One of Britain's most prestigious modern art galleries has been thrown into the middle of a bitter staffing crisis after employees took a confidence vote in its director.

The Institute of Contemporary Arts is struggling to make salary savings of £1m after it was badly hit by the recession and there has been internal criticism over how its director, Ekow Eshun, has handled the crisis.

The ICA recently received a special £1.2m grant from the Arts Council to help it ride out the economic storm. But staff are angry that redundancies will be needed to make the savings.

Last month they took an electronic vote of confidence in Mr Eshun.

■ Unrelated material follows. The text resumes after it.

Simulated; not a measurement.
{"material": "amorphous SiO₂/largely crystalline HfO₂ with an oxide layer of 75% Ba and 25% B", "family": "dipole layers between amorphous silica and largely crystalline hafnia", "design": {"dopant": "B", "codopant": "Ba", "share": 75}, "added_cations_1e14_per_cm2": {"B": 1.81, "Ba": 5.44}, "method": "Learned potentials made this structure. NEP89 quenched the two films, and PET-MAD relaxed them, and then, with every mass set to 25 u, melted the middle of the stack at 5000 K, held it at 3200 K for 4.5 ps, cooled it to 1400 K in 9 ps and then to 100 K, and relaxed it. r²SCAN at 500 eV (PAW, Γ point, dipole correction) then relaxed it for up to 12 steps, towards 0.12 eV/Å. Atoms tagged 0 stayed where the potentials put them, and those tagged 2 moved as one body. The undoped stacks' and crystalline oxides' values were calculated beforehand in the DFT code, with the same PAW files. A threshold shift is the vacuum step of a blank, which is the same stack with a layer of HfO₂, less this stack's.", "check_against_measurements": "This method missed its check: for six elements, differences between mean shifts were 0.32 V off, where 0.25 was allowed and predicting no change gives 0.44. That supports a large change's direction, and not its size. The other quantities are unchecked. No measured shift was compared for B. No measured shift was compared for Ba.", "limits": "There is no silicon channel, gate metal or fixed charge, and the layer was put at the interface by hand. The potentials have no explicit long-range electrostatics. PET-MAD's energies favour large dipoles more than r²SCAN's do, so it probably exaggerates differences between layers. The slab's free faces can set its gap. The melt's height is fixed by an assumed volume for each oxide, which the added thickness mostly repeats.", "note": "This is one small glass. Its step scatters from glass to glass by 0.6 to 1.2 V, depending on the layer, so only the mean of many is a prediction. A state's shares are as the DFT code divides it among the atoms, and another division would give other shares.", "zero_of_the_shifts": "The blank only adds HfO₂ to HfO₂, which should shift nothing, yet its vacuum step lies 0.26 ± 0.05 V from that of the stack with no layer, for an unknown cause. So the zero of these shifts is unsure by about that much, and those from the blank were mostly more negative than the measured ones.", "threshold_shift_of_all_cells_V": {"mean": -1.201, "standard_error": 0.093, "cells": 127, "mean_from_the_stack_with_no_layer": -0.94}, "r2SCAN": {"vacuum_step_hafnia_less_silica_eV": -0.475, "slab_gap_eV": 3.945, "highest_filled_state_shares": {"O": 0.92, "Si": 0.0, "Hf": 0.06, "Ba": 0.02, "B": 0.0}, "lowest_empty_state_shares": {"O": 0.69, "Si": 0.2, "Hf": 0.02, "Ba": 0.08, "B": 0.02}, "threshold_shift_V": -0.696, "largest_force_left_eV_per_angstrom": 0.054, "dopants": {"B": {"effective_coordination_number": 2.47, "oxygen_bond_angstrom": 1.319, "share_of_its_oxygens_on_Si": 0.0, "share_of_its_oxygens_on_Hf": 0.4}, "Ba": {"effective_coordination_number": 5.21, "oxygen_bond_angstrom": 2.664, "share_of_its_oxygens_on_Si": 0.32, "share_of_its_oxygens_on_Hf": 0.64}}, "Si_O_Si_bridges": 46, "oxygens_on_one_Si": 4, "O_O_bonds": 0}, "structure_from_the_learned_potentials": {"cell_angstrom": [10.5, 10.5, 29.0], "elements": "O O O O O Si Si O O O O O O O Si O O Si O O O Si Si Si Si O O Si O O O Si O Si O O O O O O O Si O O O Si O Si O O Si Si O O Si O Si O O Si Si O O O Si O Si O O Si O Si Hf Hf Hf Hf Hf O O O O Hf O O Hf O Hf Hf Hf O O O O Hf O Hf O O O O O O O O O O O O O O O Hf Hf O Hf O Hf O O O Hf O Hf O O O O Hf O Hf O Hf Hf Hf O O O O O O O O O Hf O O Ba Ba O B Ba O B O O O Ba Ba O O Ba", "tags": "11101111001111100001111010001011000001101101100001000001001011000110000121212121212221212211122211122221221121121221221211112211111121221221221111111111111111111", "positions_angstrom": [[3.051, 8.825, 12.504], [2.554, 7.599, 10.222], [2.114, 4.829, 9.907], [6.349, 4.383, 5.558], [6.796, 8.914, 9.221], [3.536, 7.623, 11.519], [2.41, 4.906, 11.5], [5.083, 7.984, 11.181], [3.03, 7.819, 5.91], [0.044, 4.913, 8.288], [10.386, 0.326, 9.704], [6.12, 4.166, 14.021], [6.139, 2.724, 10.077], [1.19, 5.107, 12.532], [2.597, 10.218, 11.825], [4.617, 9.996, 6.078], [5.6, 1.878, 5.564], [1.66, 4.864, 8.344], [2.139, 3.711, 7.312], [3.467, 6.08, 11.978], [10.118, 7.226, 12.151], [9.006, 3.3, 11.154], [2.464, 8.845, 9.18], [7.954, 4.515, 5.822], [6.46, 7.814, 10.389], [3.749, 8.804, 8.259], [10.024, 2.492, 7.244], [2.183, 3.877, 5.691], [9.623, 4.804, 11.154], [4.959, 3.397, 7.637], [1.076, 0.096, 12.222], [10.118, 5.62, 12.46], [3.728, 3.622, 5.261], [8.817, 10.15, 5.958], [9.662, 0.844, 5.226], [1.021, 2.878, 5.096], [1.15, 9.013, 8.256], [7.8, 3.348, 12.193], [6.378, 6.575, 9.283], [2.187, 6.271, 7.749], [1.506, 2.116, 10.684], [3.098, 2.181, 10.92], [5.723, 0.973, 8.036], [9.613, 8.37, 9.747], [2.61, 10.085, 10.202], [6.803, 7.678, 8.109], [1.872, 5.429, 5.283], [10.202, 9.527, 8.74], [5.679, 7.827, 6.94], [3.572, 1.013, 12.011], [5.149, 3.364, 6.009], [10.038, 2.383, 5.616], [9.385, 9.998, 7.459], [8.171, 4.303, 7.437], [5.798, 0.552, 6.454], [3.748, 2.066, 9.478], [9.48, 3.697, 8.185], [8.848, 3.365, 5.076], [9.76, 1.98, 11.768], [4.233, 8.568, 6.745], [9.154, 8.299, 11.34], [8.978, 3.03, 9.56], [7.244, 10.468, 6.075], [8.555, 5.945, 5.305], [9.135, 7.288, 6.025], [3.348, 3.586, 11.74], [5.248, 2.315, 8.845], [8.223, 7.359, 7.384], [0.26, 7.228, 6.202], [1.817, 6.752, 6.238], [8.934, 8.699, 5.223], [0.347, 1.027, 11.068], [0.994, 1.436, 23.488], [5.056, 4.944, 19.874], [3.589, 3.187, 22.403], [10.401, 8.494, 19.674], [8.837, 6.686, 22.38], [2.049, 6.002, 16.546], [2.473, 4.935, 22.108], [6.626, 8.801, 18.723], [7.718, 4.937, 22.095], [2.732, 3.17, 18.314], [4.96, 3.191, 23.877], [7.402, 10.181, 23.913], [6.254, 1.435, 23.499], [9.292, 3.162, 20.177], [3.59, 6.688, 22.4], [10.196, 5.108, 19.814], [8.835, 10.186, 22.379], [2.146, 3.184, 23.924], [7.344, 6.84, 16.542], [0.983, 6.756, 20.018], [3.778, 8.322, 18.208], [6.254, 4.936, 23.497], [10.204, 3.186, 23.855], [0.999, 4.934, 23.49], [8.382, 1.847, 14.574], [9.25, 5.265, 13.761], [1.256, 1.949, 18.615], [4.999, 1.443, 21.918], [5.0, 8.437, 21.916], [7.403, 6.687, 23.911], [2.145, 6.687, 23.917], [3.982, 4.992, 18.214], [7.719, 8.436, 22.092], [10.246, 1.44, 21.898], [5.0, 7.527, 14.137], [6.366, 3.489, 19.651], [10.247, 8.44, 21.9], [6.119, 9.746, 14.524], [6.222, 6.501, 19.66], [6.256, 8.434, 23.495], [7.748, 7.043, 18.407], [7.402, 3.188, 23.913], [0.998, 8.438, 23.488], [3.726, 6.665, 20.276], [3.588, 10.19, 22.4], [4.958, 10.19, 23.872], [9.244, 8.326, 18.023], [2.144, 10.187, 23.921], [5.142, 1.526, 19.704], [9.004, 6.806, 20.271], [7.88, 3.107, 18.289], [9.219, 1.62, 17.944], [10.205, 6.688, 23.854], [4.958, 6.688, 23.876], [1.115, 10.179, 19.724], [5.058, 8.334, 19.748], [6.655, 1.354, 18.501], [2.468, 10.058, 18.171], [1.404, 4.66, 18.843], [2.405, 6.618, 18.545], [8.836, 3.187, 22.38], [10.214, 1.274, 19.702], [2.471, 1.439, 22.105], [10.247, 4.935, 21.902], [1.792, 10.458, 16.487], [2.474, 8.44, 22.107], [4.997, 4.941, 21.917], [1.303, 8.257, 18.084], [10.202, 10.192, 23.854], [7.718, 1.436, 22.102], [9.103, 10.155, 20.258], [7.918, 3.733, 14.517], [3.831, 1.392, 18.198], [3.799, 3.158, 20.222], [5.899, 4.756, 11.547], [7.142, 0.801, 12.537], [4.234, 10.197, 20.204], [1.589, 4.708, 16.248], [0.402, 1.83, 15.686], [0.317, 4.485, 15.886], [5.546, 8.633, 14.343], [7.658, 7.526, 11.406], [8.981, 9.721, 11.971], [2.481, 3.62, 16.354], [10.106, 6.93, 15.851], [7.543, 10.248, 16.834], [7.408, 3.712, 16.489], [8.787, 5.082, 18.385], [5.086, 5.552, 15.834]]}, "structure_after_r2SCAN": {"cell_angstrom": [10.5, 10.5, 29.0], "elements": "O O O O O Si Si O O O O O O O Si O O Si O O O Si Si Si Si O O Si O O O Si O Si O O O O O O O Si O O O Si O Si O O Si Si O O Si O Si O O Si Si O O O Si O Si O O Si O Si Hf Hf Hf Hf Hf O O O O Hf O O Hf O Hf Hf Hf O O O O Hf O Hf O O O O O O O O O O O O O O O Hf Hf O Hf O Hf O O O Hf O Hf O O O O Hf O Hf O Hf Hf Hf O O O O O O O O O Hf O O Ba Ba O B Ba O B O O O Ba Ba O O Ba", "tags": "11101111001111100001111010001011000001101101100001000001001011000110000121212121212221212211122211122221221121121221221211112211111121221221221111111111111111111", "positions_angstrom": [[3.074, 8.806, 12.515], [2.527, 7.59, 10.216], [2.137, 4.816, 9.894], [6.349, 4.383, 5.558], [6.794, 8.944, 9.175], [3.539, 7.633, 11.492], [2.433, 4.915, 11.487], [5.054, 8.03, 11.085], [3.03, 7.819, 5.91], [0.044, 4.913, 8.288], [10.404, 0.327, 9.694], [6.086, 4.241, 13.968], [6.131, 2.71, 10.076], [1.22, 5.163, 12.509], [2.617, 10.208, 11.847], [4.617, 9.996, 6.078], [5.6, 1.878, 5.564], [1.66, 4.864, 8.344], [2.139, 3.711, 7.312], [3.502, 6.088, 11.945], [10.133, 7.276, 12.106], [9.053, 3.338, 11.138], [2.461, 8.846, 9.183], [7.954, 4.515, 5.822], [6.472, 7.881, 10.38], [3.749, 8.804, 8.259], [10.024, 2.492, 7.244], [2.183, 3.877, 5.691], [9.697, 4.83, 11.111], [4.959, 3.397, 7.637], [1.099, 0.065, 12.25], [10.154, 5.672, 12.418], [3.728, 3.622, 5.261], [8.817, 10.15, 5.958], [9.662, 0.844, 5.226], [1.021, 2.878, 5.096], [1.15, 9.013, 8.256], [7.832, 3.432, 12.148], [6.432, 6.599, 9.313], [2.187, 6.271, 7.749], [1.486, 2.071, 10.73], [3.077, 2.169, 10.931], [5.723, 0.973, 8.036], [9.593, 8.368, 9.718], [2.628, 10.066, 10.22], [6.803, 7.678, 8.109], [1.872, 5.429, 5.283], [10.202, 9.527, 8.74], [5.679, 7.827, 6.94], [3.589, 1.008, 12.01], [5.149, 3.364, 6.009], [10.038, 2.383, 5.616], [9.385, 9.998, 7.459], [8.171, 4.303, 7.437], [5.798, 0.552, 6.454], [3.728, 2.072, 9.48], [9.48, 3.697, 8.185], [8.848, 3.365, 5.076], [9.748, 1.992, 11.767], [4.233, 8.568, 6.745], [9.188, 8.37, 11.32], [8.986, 3.035, 9.555], [7.244, 10.468, 6.075], [8.555, 5.945, 5.305], [9.135, 7.288, 6.025], [3.336, 3.58, 11.743], [5.228, 2.308, 8.85], [8.223, 7.359, 7.384], [0.26, 7.228, 6.202], [1.817, 6.752, 6.238], [8.934, 8.699, 5.223], [0.309, 0.966, 11.115], [1.19, 2.13, 23.407], [5.214, 5.652, 19.805], [3.784, 3.88, 22.322], [10.574, 9.175, 19.565], [9.032, 7.38, 22.299], [2.156, 6.664, 16.478], [2.668, 5.628, 22.027], [6.792, 9.454, 18.644], [7.913, 5.631, 22.015], [2.933, 3.85, 18.26], [5.155, 3.884, 23.796], [7.597, 10.874, 23.832], [6.449, 2.128, 23.419], [9.468, 3.834, 20.085], [3.785, 7.382, 22.32], [10.373, 5.784, 19.726], [9.03, 10.88, 22.298], [2.341, 3.877, 23.844], [7.394, 7.36, 16.534], [1.146, 7.43, 19.884], [3.969, 8.998, 18.124], [6.45, 5.63, 23.416], [10.399, 3.879, 23.774], [1.194, 5.627, 23.409], [8.349, 1.982, 14.568], [9.254, 5.337, 13.694], [1.517, 2.537, 18.517], [5.194, 2.136, 21.837], [5.195, 9.13, 21.836], [7.598, 7.38, 23.83], [2.34, 7.38, 23.836], [4.145, 5.705, 18.144], [7.914, 9.129, 22.012], [10.442, 2.133, 21.818], [5.48, 7.561, 13.862], [6.521, 4.207, 19.474], [10.442, 9.134, 21.819], [6.548, 9.761, 14.452], [6.404, 7.195, 19.673], [6.451, 9.127, 23.414], [7.888, 7.699, 18.371], [7.598, 3.881, 23.832], [1.193, 9.131, 23.407], [3.886, 7.362, 20.192], [3.783, 10.883, 22.319], [5.154, 10.883, 23.791], [9.408, 8.93, 17.902], [2.339, 10.88, 23.84], [5.36, 2.229, 19.632], [9.176, 7.48, 20.181], [8.107, 3.731, 18.245], [9.468, 2.274, 17.869], [10.4, 7.381, 23.774], [5.154, 7.381, 23.796], [1.302, 10.85, 19.684], [5.223, 9.018, 19.675], [6.938, 1.984, 18.533], [2.696, 10.765, 18.131], [1.568, 5.288, 18.78], [2.571, 7.334, 18.426], [9.031, 3.881, 22.299], [10.442, 1.933, 19.644], [2.666, 2.132, 22.024], [10.442, 5.628, 21.821], [2.168, 11.18, 16.397], [2.669, 9.134, 22.026], [5.192, 5.634, 21.836], [1.501, 9.01, 18.025], [10.398, 10.886, 23.773], [7.913, 2.129, 22.021], [9.295, 10.842, 20.16], [7.903, 3.857, 14.421], [4.123, 2.142, 18.095], [3.98, 3.859, 20.152], [5.884, 4.782, 11.522], [7.199, 0.89, 12.49], [4.39, 10.897, 20.094], [1.803, 5.354, 16.151], [0.627, 2.426, 15.725], [0.572, 5.045, 15.718], [6.026, 8.637, 14.202], [7.652, 7.704, 11.437], [9.128, 9.825, 11.906], [2.737, 4.303, 16.291], [9.961, 7.262, 15.722], [7.75, 10.872, 16.768], [7.617, 4.179, 16.377], [8.994, 5.734, 18.258], [5.274, 5.837, 15.8]]}, "run_times": ["melt and quench of 2 cells with the learned potential PET-MAD, 64 runs (161 atoms): 2,412 to 5,776 s each on 4 vCPUs (AMD EPYC, Intel Xeon).", "r²SCAN relaxation, 127 runs (161 atoms): 145 to 1,361 s each on 16 vCPUs (AMD EPYC, Intel Xeon).", "HSE06 single point, 4 runs (161 atoms): 415 to 1,049 s each on 16 vCPUs (AMD EPYC, Intel Xeon)."]}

At a later union meeting staff decided not to count the results but it clearly indicates that a significant proportion of the staff have little faith in senior management.

The vote came as it emerged that one of the ICA's leading luminaries, director of exhibitions Mark Sladen, took redundancy after clashing with BBC creative director and ICA chairman Alan Yentob. As part of the restructuring process Mr Sladen had been asked to re-apply for the position of director of programmes, an expanded role that would have merged his old position with new responsibilities in order to cut costs.

Mr Sladen told Mr Yentob that he would only be willing to continue working for the ICA if Mr Eshun resigned. In an email sent on 17 February, seen by The Guardian newspaper, Mr Sladen announced to colleagues that taking redundancy because Mr Yentob was continuing to back Mr Eshun. "Alan told me he is supporting Ekow and that the latter is not intending to resign," he reportedly wrote. "So I will be serving out my remaining notice and leaving in late April."

A spokesman for the ICA last night confirmed that Mr Sladen was leaving the gallery but said his departure was part of the restructure. They also confirmed that a vote had taken place, but that because the results had not been made public it did not constitute a vote of no confidence.

"For all we know it could be a vote of confidence," she said.